When the Flyers last met the New York Rangers on Oct. 24, they turned in their best effort of the season and managed to best the Rangers in a shootout by a 3-2 final.
That pulled their record to 4-2-1 through seven games of the season. Things turned south in a hurry from there.
But after their latest win, a 3-0 shutout win at Madison Square Garden in an effort that quite possibly bests the one in October's shootout win, perhaps the Flyers are gaining the momentum back.
In four games this week, the Flyers have taken a 6-9-5 record and improved to 9-10-5, earning six out of a possible eight points. Not a bad way to close out a November to forget.
What made this game so good for the Flyers was the ability to overcome adversity and string together one solid shift after another defensively.
It was an adventurous first period. The Rangers fired 10 shots on net. They helped limit the Flyers to three defensemen at one time.
Nick Schultz left with an injury. Luke Schenn was given 17 penalty minutes defending the hit on Schultz — five for fighting, two for instigation and a 10-minute misconduct. Radko Gudas took an unsportsmanlike conduct penalty late in the first.
After 20 minutes, the Flyers were still locked in a scoreless tie with the Rangers.
So much of that first period was similar to the rest of the Flyers month. They were badly outshot, 10-4. They couldn't generate offense. They were on their heels on defense. Turnovers weren't helping the cause.
The final 40 minutes don't get much better. They outshot the Rangers, 30-14. They did not take any penalties. They generated chances, and capitalized twice. They defended as well as any team in the league, bottling up the neutral zone and taking away the front of the net.
The line of Sean Couturier, Wayne Simmonds and Matt Read was easily the best in the game, delivering one of the best performances of a single Flyers line this season. Simmonds had two goals, Couturier had the other goal and the line combined for 11 shots.
Shorthanded on the defensive end, the Flyers got workhorse performances from several defensemen. Michael Del Zotto not only had an assist in the game, but also finished plus-2 with 29:20 of ice time. Gudas had 25:23 of ice time. Evgeny Medvedev, in just his second game back from being a healthy scratch, played 25:52 while being a plus-1.
And Steve Mason finally got on the winning end of one of those shutouts. Mason, who had already posted one 60-minute scoreless effort that ended in a 1-0 overtime loss, and had two shutouts end in losses last season, made 24 saves to secure his first shutout of the season.
That is a playoff team.
The problem for the Flyers is that they have yet to sustain that type of play. If we're looking one month between games of that caliber for the Flyers, then they are too inconsistent to enter the playoff picture.
That said, consider this. The Flyers had just two wins in November entering this week. They doubled their win total and then some with strong play this week.

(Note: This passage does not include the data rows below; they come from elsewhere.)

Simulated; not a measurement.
{"formula": "CuInSb2S5", "space_group": "Cmc2_1", "property": "band gap", "method": {"name": "HSE06, without phonons or spin–orbit coupling, but for the values that name the coupling", "program": "dft", "known_error": "In our tests on 80 compounds of Cu or Ag, HSE06 missed the measured gap by 0.35 eV on average, and was usually too narrow."}, "notes": ["The change that spin–orbit coupling makes to the gap is from HSE06 made self-consistent with it."], "structure": {"cell": {"a": 3.748, "b": 17.716, "c": 12.089}, "sites": [["Cu", "4a", 0, 0.0635, 0], ["In", "4a", 0, 0.2774, 0.4442], ["Sb", "4a", 0, 0.3991, 0.2075], ["Sb", "4a", 0, 0.406, 0.8001], ["S", "4a", 0, 0.0042, 0.1671], ["S", "4a", 0, 0.1325, 0.4392], ["S", "4a", 0, 0.1854, 0.0698], ["S", "4a", 0, 0.2032, 0.7824], ["S", "4a", 0, 0.4647, 0.3965]], "relaxed_in": "r²SCAN", "starting_structure": "a calculated one from the Alexandria database"}, "values": {"band_gap_eV": 1.41, "gap_type": "direct", "valence_top_at": "Γ", "conduction_bottom_at": "Γ", "least_direct_gap_eV": 1.41, "band_gap_with_spin_orbit_eV": 1.38, "least_direct_gap_with_spin_orbit_eV": 1.38}, "ground_state": {"method": "r²SCAN", "program": "dft", "energy_above_hull_meV_per_atom": 74, "band_gap_eV": 0.73, "band_gap_with_spin_orbit_eV": 0.71, "magnetic_order": "none"}, "run_times": {"this_property": ["HSE06 single point with band energies (18 atoms, 81 k-points, bands at 9 k-points): 60 s on 32 vCPUs (AMD EPYC).", "HSE06 single point (18 atoms, 10 k-points): 17 s on 16 vCPUs (AMD EPYC).", "HSE06+SOC single point (18 atoms, 10 k-points): 1.9 min on 16 vCPUs (AMD EPYC).", "Together these used 67 vCPU-minutes."]}}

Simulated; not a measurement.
{"formula": "SrP2", "space_group": "P2_1/c", "property": "band gap", "method": {"name": "HSE06, without phonons or spin–orbit coupling, but for the values that name the coupling", "program": "dft", "known_error": "In our tests on 150 semiconductors to which it gave 1 to 4 eV, HSE06 missed the measured gap by 0.3 eV on average, and was up to about 1 eV too narrow in ionic ones."}, "notes": ["HSE06's band edges were sought on its k-mesh, at points where the ground state's bands lie at or near their edges, and where its own levels pointed to a narrower gap. So a place that symmetry doesn't fix is usually taken from those bands, and is only rough.", "Coordinates of k are in the reciprocal axes of the conventional cell."], "structure": {"cell": {"a": 6.153, "b": 11.945, "c": 7.502, "beta": 126.83}, "sites": [["Sr", "2a", 0, 0, 0], ["Sr", "4e", 0.2907, 0.1667, 0.687], ["P", "4e", 0.1607, 0.6932, 0.3324], ["P", "4e", 0.2915, 0.6318, 0.9346], ["P", "4e", 0.4307, 0.6017, 0.2829]], "relaxed_in": "r²SCAN", "starting_structure": "a calculated one from the Materials Project"}, "values": {"band_gap_eV": 1.44, "gap_type": "indirect", "valence_top_at": "near k = (0.31, 0, 0.15)", "conduction_bottom_at": "Γ", "least_direct_gap_eV": 1.7, "least_direct_gap_at": "near k = (0, 0.11, 0)", "band_gap_with_spin_orbit_eV": 1.43}, "measured": ["Measured: band gap 1.3 eV (UV-vis spectroscopy).", "Measured: smallest direct gap 1.5 eV (UV-vis spectroscopy)."], "ground_state": {"method": "r²SCAN", "program": "dft", "energy_above_hull_meV_per_atom": 0, "band_gap_eV": 1.05, "magnetic_order": "none"}, "notes_on_the_results": {"notes": ["The gap with spin–orbit coupling is HSE06's, less the 0.01 eV that the coupling takes from the gap in r²SCAN on this structure."]}, "run_times": {"this_property": ["HSE06 single point with band energies (18 atoms, 40 k-points, bands at 5 k-points): 2.6 min on 32 vCPUs (AMD EPYC).", "r²SCAN+SOC single point with band energies (18 atoms, 20 k-points, with a search for the band edges): 5.9 min on 16 vCPUs (AMD EPYC).", "Together these used 3.0 vCPU-hours.", "Of these, the runs added for a study of the band edges with spin–orbit coupling used 95 vCPU-minutes."]}}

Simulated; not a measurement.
{"formula": "La4Ge3", "space_group": "I-43d", "property": "optical response and colour of a metal", "method": {"name": "r²SCAN", "program": "dft", "known_error": "In our tests on 21 metals, its reflectance near 633 nm missed the measured one by 4 percentage points in the median, but by 19 to 28 in copper, TiN and AuAl₂, and in an earlier test by 38 in VN."}, "notes": ["The spectrum is that of independent particles, without local fields or spin–orbit coupling. The free electrons' damping isn't calculated, but taken as 0.1 eV. The transitions between bands are smeared by 0.1 eV, and their lifetimes, which would smooth peaks and dips, are left out.", "A reflectance is a flat surface's at normal incidence, and the colour is that of its mirror reflection in daylight. They and ε are means over polarisations. The film is free-standing and has that mean ε, and the sunlight is AM1.5G. The sphere is far smaller than the wavelength, and a value for a range is a mean over photon energy.", "r²SCAN misplaces the f levels of La, so the transitions from or to them are unreliable."], "caution": "Some of these results are doubtful; see the notes after them.", "values": {"unscreened_plasma_energy_of_free_electrons_eV": null, "lowest_plasmon_eV": null, "interband_onset_eV": null, "reflectance_percent": {"450 nm": 43, "550 nm": 45, "633 nm": 43, "650 nm": 44}, "permittivity_at_633_nm": {"ε1": 6.8, "ε2": 14}, "interband_ε2": {"0.5 eV": 16, "0.75 eV": 32, "1 eV": 27, "1.25 eV": 23, "1.5 eV": 19, "2 eV": 15, "3 eV": 14, "5 eV": 9.0}, "colour_CIELAB": {"L*": 73, "a*": -2, "b*": 1, "C*": 3}, "sunlight_absorbed_by_an_opaque_piece_percent": 52, "daylight_through_a_10_nm_film_percent": 28, "absorption_of_a_small_sphere_in_water_um2_per_um3": {"400 to 700 nm": 14, "700 to 1350 nm": 5.4}, "mean_interband_ε2_from_800_to_2500_nm": 25}, "structure": {"cell": {"a": 9.397}, "sites": [["La", "16c", 0.0656, 0.0656, 0.0656], ["Ge", "12a", 0.375, 0, 0.25]], "relaxed_in": "r²SCAN", "starting_structure": "a calculated one from the Open Quantum Materials Database"}, "ground_state": {"method": "r²SCAN", "program": "dft", "energy_above_hull_meV_per_atom": 0, "magnetic_order": "none"}, "notes_on_the_results": {"notes": ["In this method it is a semimetal, whose few free carriers depend on how the Fermi level is smeared. Their plasma energy comes out about 0.5 eV, which is too rough to count as a value, and the plasmon gets none either.", "Up to 8 eV, the mean ε₂ of the transitions between bands has a local peak of 34 at 0.8 eV. It is already over 1 at 0.3 eV, the lowest energy that is looked at, so no onset is given.", "The absorption of a small sphere of it in water has no strong, clear peak between 0.5 and 5 eV, but rises to 51 μm² per μm³ by 5 eV. The sphere's plasmon needs ε₁ near −3.5 and a small ε₂.", "The remaining notes are on the crystal's structure and ground state.", "The ground state's bands, in r²SCAN, touch or overlap only slightly, and that functional can close a real gap."]}, "run_times": {"this_property": ["r²SCAN single point with independent-particle optics (14 atoms, 6×6×6 k-mesh, 208 empty bands): 63 min on 4 vCPUs (AMD EPYC)."]}}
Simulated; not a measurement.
{"formula": "Zr6GaSn", "space_group": "Pm-3", "property": "magnetic moments under pressure", "method": {"name": "r²SCAN, from cells of slightly less and more volume with the shape and atoms relaxed, at 0 K", "program": "dft", "known_error": "In our tests of r²SCAN on three strongly magnetic metals, the net moment's fall with pressure was within 12% of the measured one in two of them, but three times too small in YFe₂, and in 29 crystals whose d ln m/d ln V was 1 or more, another meta-GGA found no magnetic order in half, and typically differed by a factor of two in the rest."}, "notes": ["The values leave out spin–orbit coupling."], "caution": "The crystal's structure or ground state is in some doubt; see the notes after the results.", "structure": {"cell": {"a": 5.57}, "sites": [["Zr", "6f", 0.2459, 0, 0.5], ["Ga", "1a", 0, 0, 0], ["Sn", "1b", 0.5, 0.5, 0.5]], "relaxed_in": "r²SCAN", "starting_structure": "a calculated one from the Alexandria database"}, "values": {"log_moment_slope_with_log_volume": -0.37, "hydrostatic_bulk_modulus_GPa": 105}, "ground_state": {"method": "r²SCAN", "program": "dft", "energy_above_hull_meV_per_atom": 66, "magnetic_order": "ferromagnetic"}, "notes_on_the_results": {"notes": ["With 2% less and more volume (steps of 0.02 in ln V), and the shape and atoms relaxed, in the same magnetic order, the pressure changes by +2.18 and −2.01 GPa, which is a bulk modulus of 105 GPa.", "The integral of the spin density's size, which is 0.19 μB per atom, changes by +0.90% when squeezed and by −0.57% when stretched, so d ln m/d ln V is −0.37. The net moment changes by +0.021 and −0.017 μB per formula unit.", "The remaining notes are on the crystal's structure and ground state.", "DFT often gives a metal weak moments that the real one lacks, so this one's may not be real."]}, "run_times": {"this_property": ["r²SCAN relaxation in a fixed cell, 3 runs (8 atoms, 500 k-points, spin-polarised, 3 steps): 14 to 20 s each on 16 vCPUs (AMD EPYC), summing to 52 s."]}}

Now, the calendar will flip to December, where the Flyers will look to carry the momentum over to the remainder of the current road trip as they look to climb the standings as well.
It is going to take the effort the Flyers used on Saturday to do it, and it will require consistency. But in those moments, you see a team that is not only capable of defeating a team on the level of the Rangers — not once, but twice — but also capable of shutting down an offense with strong neutral-zone play and aggressive defense.
Playing that way consistently is not going to be easy, but if nothing else, the Flyers have proved they can do it. That is the real victory of this weekend. And that should build some momentum moving forward.